+++ Passage
On DL3DV and Tanks & Temples, Kaleido significantly exceeds all video baseline models in camera accuracy.

Ablation Study

Ablation Config Impact Description
W/o Video Pre-training Spatial consistency worsens Validates "3D ≈ video sub-domain" hypothesis
Standard PE vs. Unified PE Performance drop Unified PE is key for video→3D transfer
Encoder-decoder vs. Decoder-only Performance drop Decoder-only is better for variable-length tasks
Standard SNR vs. Noise-biased Performance drop SNR distribution is vital for 3D rendering
Unfixed Activation Overflow Unstable training Critical bottleneck for large-scale scaling
Reduced Model Size Continuous decline 3D geometry requires sufficient capacity

Key Findings

  1. 3D ≈ Video Sub-domain: Video pre-training significantly improves 3D rendering; temporal consistency effectively transfers to spatial consistency.
  2. Clear Scaling Laws: Increased model size consistently improves quality; a clear scaling law exists for pure Transformers in NVS.
  3. Implicit Geometric Understanding: Models without explicit 3D representations still learn meaningful geometry, as evidenced by CD=1.83 in 3D reconstruction.
  4. Video Models are not Substitutes: Typical video temporal VAE assumptions fail in sparse 3D tasks; methods like GEN3C crash during large viewpoint changes due to "empty cache" issues.
++++++
According to the text on Kaleido, what kind of issues make methods like GEN3C crash during large viewpoint changes?
+++ Data supplied
Zn 6.656 2.682 10.068
O 6.83 8.257 10.234
Ga 2.925 12.489 10.2
O 1.256 5.79 10.728
O 4.401 5.467 10.764
O 6.079 10.881 10.807
O 1.43 8.696 10.872
O 1.227 12.119 10.893
Zn 12.844 7.391 11.036
In 7.948 10.019 10.966
O 2.274 2.796 11.101
In 10.461 2.971 11.121
O 12.427 2.32 11.25
In 2.886 6.998 11.349
O 4.089 0.138 11.521
O 6.876 3.73 11.625
O 10.498 4.979 11.646
O 9.781 9.3 11.609
Zn 11.009 10.834 11.613
O 8.489 12.278 11.569
In 6.283 12.722 11.722
Zn 0.999 4.088 11.792
O 4.454 8.457 11.916
Zn 0.034 0.614 12.038
Zn 6.269 7.638 12.018
Zn 1.368 10.374 11.962
Ga 5.339 4.684 12.142
Zn 3.505 1.913 12.319
O 9.236 2.022 12.58
O 11.228 12.62 12.619
O 12.512 10.307 12.799
O 12.184 7.331 12.884

A periodic cell (Ga18HIn18O90Zn36, charge +1), relaxed in r2SCAN:
163
Lattice="12.9094 0 0 0 12.9094 0 0 0 12.9094" pbc="T T T"
Ga 9.39 0.018 0.05
O 5.976 6.061 0.045
O 6.051 1.456 0.139
Ga 7.367 2.731 0.132
O 7.448 8.905 0.051
O 4.233 3.676 0.23
Ga 9.215 8.366 0.227
O 2.74 10.368 0.298
O 0.302 4.843 0.523
In 11.094 5.647 0.531
O 2.628 7.179 0.498
Zn 3.876 11.85 0.517
O 9.223 6.597 0.64
Ga 3.559 8.775 0.591
O 0.94 0.178 0.717
O 5.842 11.635 0.817
Ga 12.022 9.021 0.942
Zn 7.541 5.853 1.082
Zn 12.245 12.135 1.118
O 3.618 0.709 1.293
Zn 6.37 9.826 1.37
O 10.919 3.609 1.517
In 0.895 6.746 1.532
O 10.277 9.139 1.521
O 9.044 11.976 1.528
O 7.569 3.877 1.614
O 4.778 8.866 1.94
Zn 5.263 1.372 2.017
In 3.209 4.09 1.977
O 0.532 8.752 2.036
Ga 1.944 0.888 2.051
O 1.617 2.695 2.158
Zn 7.235 12.198 2.172
In 12.905 3.973 2.487
O 11.921 6.198 2.451
Zn 9.332 3.913 2.57
O 1.723 5.351 2.892
O 6.989 6.422 2.896
O 11.898 11.149 2.858
O 6.806 0.915 2.998
Zn 6.114 4.422 2.958
O 4.474 5.501 2.973
O 7.4 10.367 2.978
In 9.553 10.453 3.003
O 4.597 2.866 3.06
In 5.145 7.416 3.351
O 2.025 0.091 3.679
Zn 8.485 7.172 3.701
Zn 0.161 9.665 3.657
O 12.106 1.248 3.776
O 9.445 5.453 3.968
O 9.126 2.677 4.134
Ga 11.59 12.416 4.195
O 9.471 8.63 4.342
Ga 7.527 1.785 4.393
O 12.232 4.253 4.45
Zn 2.937 5.628 4.388
O 9.836 11.972 4.436
In 11.489 6.274 4.464
Zn 6.424 10.23 4.638
Zn 3 11.653 4.631
O 6.578 3.454 4.726
O 1.616 10.25 4.745
Zn 0.932 1.084 4.848
In 11.09 2.655 4.91
Ga 4.625 2.961 4.921
O 4.935 11.502 4.864
O 3.476 7.357 4.958
O 12.85 8.04 5.034
O 6.058 8.366 4.957
Zn 8.29 4.379 5.133
O 3.282 4.081 5.371
Zn 1.93 8.426 5.409
Ga 5.551 0.029 5.837
O 7.341 0.562 5.752
O 12.528 12.366 5.797
O 4.603 1.547 6.021
Zn 8.814 12.205 6.022
Ga 8.956 8.922 6.107
O 7.833 10.428 6.118
O 1.242 2.078 6.359
Zn 0.877 11.01 6.42
O 11.05 6.407 6.512
In 4.824 7.979 6.575
O 2.603 12.008 6.724
O 10.7 2.02 6.76
Zn 2.13 3.672 6.863
O 8.936 4.324 6.903
O 8.283 7.404 6.932
O 3.013 9.198 6.976
In 12.155 8.118 7.098
O 10.483 9.327 7.082
Zn 11.557 0.36 7.267
Ga 9.486 6.041 7.365
Ga 3.884 10.876 7.507
Zn 1.849 0.742 7.565
O 5.403 12.164 7.561
O 9.794 12.495 7.657
O 5.679 6.513 7.834
Zn 6.879 10.751 7.821
O 0.93 7.202 7.861
O 5.368 9.58 7.89
Ga 9.74 3.015 7.954
O 3.499 4.501 8.105
O 0.295 10.155 8.081
H 5.172 3.369 8.273
Zn 10.229 10.661 8.359
O 0.054 0.664 8.585
Zn 5.145 0.839 8.674
O 1.101 3.7 8.709
Zn 7.379 7.087 8.72
In 1.853 8.863 8.787
Zn 0.545 5.574 8.932
Ga 4.316 5.917 8.87
O 11.049 3.774 8.993
O 3.161 0.939 9.059
O 8.735 2.079 9.148
O 5.288 2.8 9.052
O 8.325 10.775 9.052
O 9.024 5.945 9.161
Zn 12.563 2.508 9.262
O 3.545 7.584 9.358
O 3.305 10.741 9.353
Zn 12.881 11.767 9.354
In 8.689 12.892 9.474
In 3.007 3.164 9.646
O 11.79 6.486 9.641
O 11.044 11.509 9.88
O 6.648 0.634 9.951
Zn 7.077 2.606 9.979
Ga 10.507 5.227 10.047
In 4.896 9.273 9.972
O 6.805 8.153 10.199
Ga 2.976 12.384 10.235
O 4.237 5.253 10.649
O 1.27 5.682 10.85
O 1.319 8.679 10.855
In 7.912 9.934 10.935
O 6.016 10.75 10.856
O 1.25 12.1 10.861
Zn 12.794 7.302 11.035
O 12.598 2.454 11.31
In 2.853 6.922 11.324
Zn 11.011 10.543 11.441
O 2.322 2.486 11.475
O 6.835 3.704 11.54
O 9.752 9.124 11.536
O 8.487 12.133 11.534
O 4.064 12.877 11.615
Zn 0.956 3.981 11.831
O 10.488 4.554 11.754
In 6.233 12.588 11.803
Zn 0.814 0.95 11.866
O 4.407 8.373 11.854
Ga 5.315 4.654 12.029
Zn 6.257 7.625 12
Zn 1.283 10.373 11.955
Zn 3.887 1.81 12.517
In 10.904 2.57 12.523
O 8.928 1.843 12.72
O 12.13 7.457 12.835
O 12.367 10.491 12.778
O 11.171 0.401 12.853

A periodic cell (Ga18HIn18O90Zn36, charge +1), relaxed in HSE06:
163
Lattice="12.9094 0 0 0 12.9094 0 0 0 12.9094" pbc="T T T"
Ga 9.386 0.028 0.036
O 6.012 6.061 0.028
O 6.061 1.456 0.135
Ga 7.371 2.733 0.125
O 7.447 8.904 0.053
O 4.233 3.691 0.235
Ga 9.209 8.369 0.23
O 2.747 10.37 0.307
O 0.301 4.854 0.528
In 11.098 5.649 0.543
O 2.609 7.199 0.482
Zn 3.879 11.861 0.515
Ga 3.56 8.777 0.592
O 0.931 0.199 0.733
O 9.239 6.609 0.67
O 5.844 11.641 0.805
Ga 12.016 9.015 0.948
Zn 7.552 5.856 1.09
Zn 12.243 12.136 1.11
O 3.616 0.722 1.292
Zn 6.365 9.834 1.368
O 10.936 3.61 1.524
In 0.899 6.741 1.53
O 10.27 9.156 1.514
O 9.042 11.983 1.511
O 7.576 3.877 1.608
O 4.784 8.844 1.933
Zn 5.264 1.39 2.013
In 3.221 4.089 1.982
O 0.52 8.731 2.037
Ga 1.948 0.902 2.054
O 1.623 2.709 2.165
Zn 7.236 12.211 2.157
In 0.008 3.986 2.483
O 11.937 6.184 2.464
Zn 9.338 3.895 2.569
O 1.739 5.353 2.879
O 6.994 6.421 2.908
O 11.904 11.15 2.859
O 6.807 0.926 2.991
Zn 6.122 4.432 2.962
O 4.48 5.512 2.962
O 7.397 10.383 2.97
In 9.538 10.46 2.991
O 4.599 2.879 3.07
In 5.155 7.415 3.355
Zn 0.173 9.668 3.646
O 2.035 0.106 3.677
Zn 8.515 7.153 3.693
O 12.092 1.235 3.794
O 9.463 5.443 3.973
O 9.129 2.672 4.14
Ga 11.588 12.402 4.198
O 9.448 8.649 4.333
Ga 7.525 1.786 4.386
O 12.233 4.23 4.441
Zn 2.955 5.627 4.378
O 9.84 11.954 4.431
In 11.51 6.243 4.472
Zn 6.428 10.227 4.632
Zn 3.005 11.657 4.621
O 6.59 3.456 4.722
O 1.625 10.247 4.735
Zn 0.92 1.078 4.847
O 4.945 11.516 4.84
In 11.086 2.644 4.904
Ga 4.641 2.97 4.928
O 3.482 7.354 4.961
O 12.859 8.026 5.033
O 6.031 8.374 4.96
Zn 8.302 4.373 5.143
O 3.327 4.109 5.398
Zn 1.944 8.43 5.4
O 7.345 0.554 5.732
Ga 5.556 0.023 5.827
O 12.521 12.358 5.798
O 4.639 1.555 6.018
Zn 8.815 12.197 6.016
Ga 8.963 8.919 6.102
O 7.836 10.42 6.122
O 1.287 2.071 6.347
Zn 0.888 11.011 6.41
O 11.051 6.416 6.504
In 4.816 7.982 6.576
O 2.61 12.001 6.721
O 10.711 2.034 6.758
Zn 2.141 3.676 6.855
O 8.951 4.333 6.907
O 8.298 7.405 6.938
O 3.013 9.192 6.983
In 12.159 8.128 7.069
O 10.485 9.319 7.084
Zn 11.545 0.359 7.267
Ga 9.497 6.047 7.374
Ga 3.877 10.872 7.518
O 5.398 12.158 7.546
Zn 1.838 0.73 7.567
O 9.777 12.498 7.667
O 5.658 6.522 7.835
Zn 6.869 10.735 7.812
O 0.897 7.204 7.875
O 5.353 9.577 7.896
Ga 9.729 3.008 7.951
O 3.483 4.503 8.145
O 0.317 10.143 8.062
H 5.134 3.383 8.285
Zn 10.207 10.657 8.363
O 0.045 0.654 8.582
Zn 5.133 0.843 8.649
O 1.089 3.69 8.707
Zn 7.373 7.079 8.718
In 1.845 8.845 8.779
Zn 0.534 5.569 8.946
Ga 4.31 5.924 8.885
O 5.263 2.801 9.046
O 11.014 3.739 9.03
O 3.152 0.934 9.061
O 8.69 2.066 9.105
O 8.305 10.786 9.059
O 9.027 5.94 9.163
Zn 12.554 2.501 9.277
O 3.538 7.595 9.36
O 3.316 10.748 9.359
Zn 12.897 11.753 9.351
In 8.639 12.898 9.456
In 2.977 3.139 9.632
O 11.784 6.446 9.681
O 6.622 0.632 9.945
O 11.08 11.449 9.87
Zn 7.05 2.61 9.962
In 4.894 9.279 9.974
Ga 10.491 5.206 10.069
O 6.8 8.165 10.19
Ga 2.98 12.384 10.24
O 4.265 5.307 10.668
O 1.314 8.679 10.842
O 1.292 5.685 10.853
In 7.903 9.935 10.932
O 6.016 10.745 10.869
O 1.26 12.1 10.864
Zn 12.802 7.288 11.048
O 12.597 2.459 11.331
In 2.857 6.935 11.32
Zn 11.021 10.504 11.435
O 2.332 2.498 11.468
O 6.822 3.693 11.537
O 9.726 9.124 11.538
O 8.481 12.16 11.515
O 4.067 12.879 11.614
Zn 0.959 3.99 11.835
O 10.477 4.551 11.782
In 6.225 12.588 11.796
Zn 0.808 0.947 11.874
O 4.4 8.383 11.85
Ga 5.32 4.664 12.034
Zn 6.248 7.639 11.995
Zn 1.29 10.365 11.96
Zn 3.891 1.819 12.517
In 10.908 2.574 12.541
O 8.937 1.855 12.728
O 12.118 7.453 12.844
O 12.37 10.478 12.783
O 11.163 0.411 12.856

A periodic cell (Ga18HIn18O90Zn36, charge +1), relaxed in r2SCAN:
163
Lattice="12.9094 0 0 0 12.9094 0 0 0 12.9094" pbc="T T T"
Ga 9.505 0.139 0.052
Ga 7.609 2.756 0.144
O 7.489 8.909 0.08
O 4.309 3.619 0.249
O 6.059 6.066 0.175
Ga 9.275 8.404 0.217
O 6.423 1.4 0.267
O 2.79 10.459 0.321
Zn 3.918 11.959 0.446
O 0.414 4.823 0.505
O 2.672 7.223 0.519
In 11.157 5.577 0.589
Ga 3.571 8.848 0.601
O 9.333 6.654 0.736
O 0.798 0.208 0.79
O 5.84 11.721 0.771
Ga 12.068 8.936 0.968
Zn 7.705 5.793 1.071
O 3.6 0.847 1.177
Zn 6.386 9.938 1.285
Zn 12.34 11.881 1.267
In 0.948 6.716 1.549
O 10.318 9.181 1.52
O 10.975 3.703 1.6
O 9.082 12.215 1.597
O 7.708 3.848 1.669
Zn 5.298 1.477 1.9
O 4.829 8.933 1.916
Ga 1.949 0.861 2.021
In 3.246 4.068 1.971
O 0.542 8.691 2.123
Zn 7.23 12.315 2.109
O 1.666 2.665 2.28
In 0.005 3.927 2.479
O 12.026 6.15 2.541
Zn 9.462 3.837 2.683
O 1.824 5.336 2.9
O 7.176 6.333 2.931
O 7.38 10.43 2.931
Zn 6.207 4.397 3
In 9.519 10.49 2.958
O 11.87 11.017 2.977
O 4.67 2.934 3.054
O 4.544 5.553 3.074
In 5.413 7.397 3.095
O 6.611 0.844 3.165
O 2.065 12.778 3.557
Zn 8.737 7.082 3.677
O 12.061 1.124 3.796
Zn 0.097 9.439 3.814
O 9.554 5.374 4.129
O 9.192 2.591 4.255
O 9.44 8.695 4.301
Ga 11.515 12.319 4.256
Ga 7.551 1.726 4.419
Zn 3.032 5.573 4.374
O 12.397 4.167 4.544
O 9.752 11.948 4.46
In 11.626 6.166 4.592
Zn 6.388 10.203 4.577
Zn 2.952 11.42 4.639
Zn 0.948 0.799 4.719
O 6.617 3.415 4.757
Ga 4.679 2.921 4.93
O 5.664 8.41 4.856
O 1.589 10.007 4.88
O 4.889 11.421 4.909
In 11.236 2.57 5.012
Zn 8.352 4.259 5.209
O 12.735 7.926 5.211
O 3.299 4.003 5.428
O 7.305 0.563 5.821
O 12.457 12.236 5.843
Ga 5.518 12.903 5.781
O 3.183 6.816 5.854
Zn 1.709 8.235 5.885
O 4.522 1.48 5.965
Zn 8.745 12.18 6.047
Ga 8.969 8.974 6.07
O 7.758 10.407 6.107
O 0.994 1.873 6.199
Zn 1.897 3.465 6.547
Zn 0.83 10.911 6.473
H 3.051 6.184 6.601
O 11.003 6.275 6.626
In 4.864 8.063 6.698
O 2.549 11.963 6.685
O 8.202 7.451 6.801
O 10.843 2.146 6.945
O 8.81 4.274 7.049
O 3.078 9.264 7.05
O 10.45 9.315 7.129
Zn 11.547 0.341 7.283
Ga 9.32 6.053 7.263
Zn 1.806 0.685 7.489
In 11.996 7.957 7.467
Ga 3.894 10.957 7.545
O 5.381 12.231 7.565
O 9.757 12.553 7.643
O 1.06 7.32 7.78
O 5.799 6.599 7.885
Zn 6.885 10.866 7.854
O 5.412 9.659 7.975
Ga 9.838 3.142 8.082
O 3.215 5.089 8.225
O 0.274 10.138 8.188
O 1.21 3.622 8.4
Zn 10.217 10.67 8.388
O 0.072 0.609 8.563
Zn 5.159 1.006 8.55
Zn 1.324 5.616 8.731
Zn 7.431 7.296 8.735
O 3.11 0.962 8.947
In 1.922 8.979 8.869
Ga 4.508 6.063 9.012
O 5.223 2.875 9.067
O 9.014 6.142 9.09
O 8.328 10.818 9.078
Zn 12.803 2.475 9.169
O 11.088 3.986 9.173
In 3.194 3.225 9.366
O 3.637 7.723 9.429
O 3.298 10.846 9.397
Zn 12.845 11.737 9.384
In 8.808 0.007 9.537
O 11.707 7.119 9.505
O 9.073 2.223 9.552
O 6.776 0.707 9.832
Ga 10.613 5.718 9.891
O 10.974 11.603 9.881
Zn 6.918 2.662 9.989
In 4.923 9.393 10.057
Ga 2.895 12.524 10.224
O 6.837 8.241 10.275
O 1.236 5.785 10.717
O 4.417 5.448 10.77
O 1.427 8.707 10.91
O 6.057 10.857 10.906
O 1.191 12.134 10.899
Zn 12.84 7.4 11.021
In 7.949 10.017 10.991
O 12.454 2.38 11.143
O 2.344 2.82 11.209
In 10.449 2.943 11.166
In 2.885 6.973 11.347
O 4.074 0.134 11.547
O 6.96 3.746 11.603
O 10.51 4.976 11.582
O 9.813 9.303 11.603
Zn 11.003 10.866 11.638
O 8.489 12.248 11.59
In 6.271 12.731 11.746
Zn 0.957 4.03 11.758
O 4.467 8.432 11.915
Zn 0.073 0.69 11.972
Zn 6.279 7.621 12.05
Zn 1.343 10.407 11.965
Ga 5.407 4.662 12.112
Zn 3.559 1.912 12.375
O 9.236 1.983 12.596
O 11.254 12.679 12.604
O 12.502 10.355 12.813
O 12.2 7.382 12.854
++++++
* [Exercise response]: "Empty cache" issues.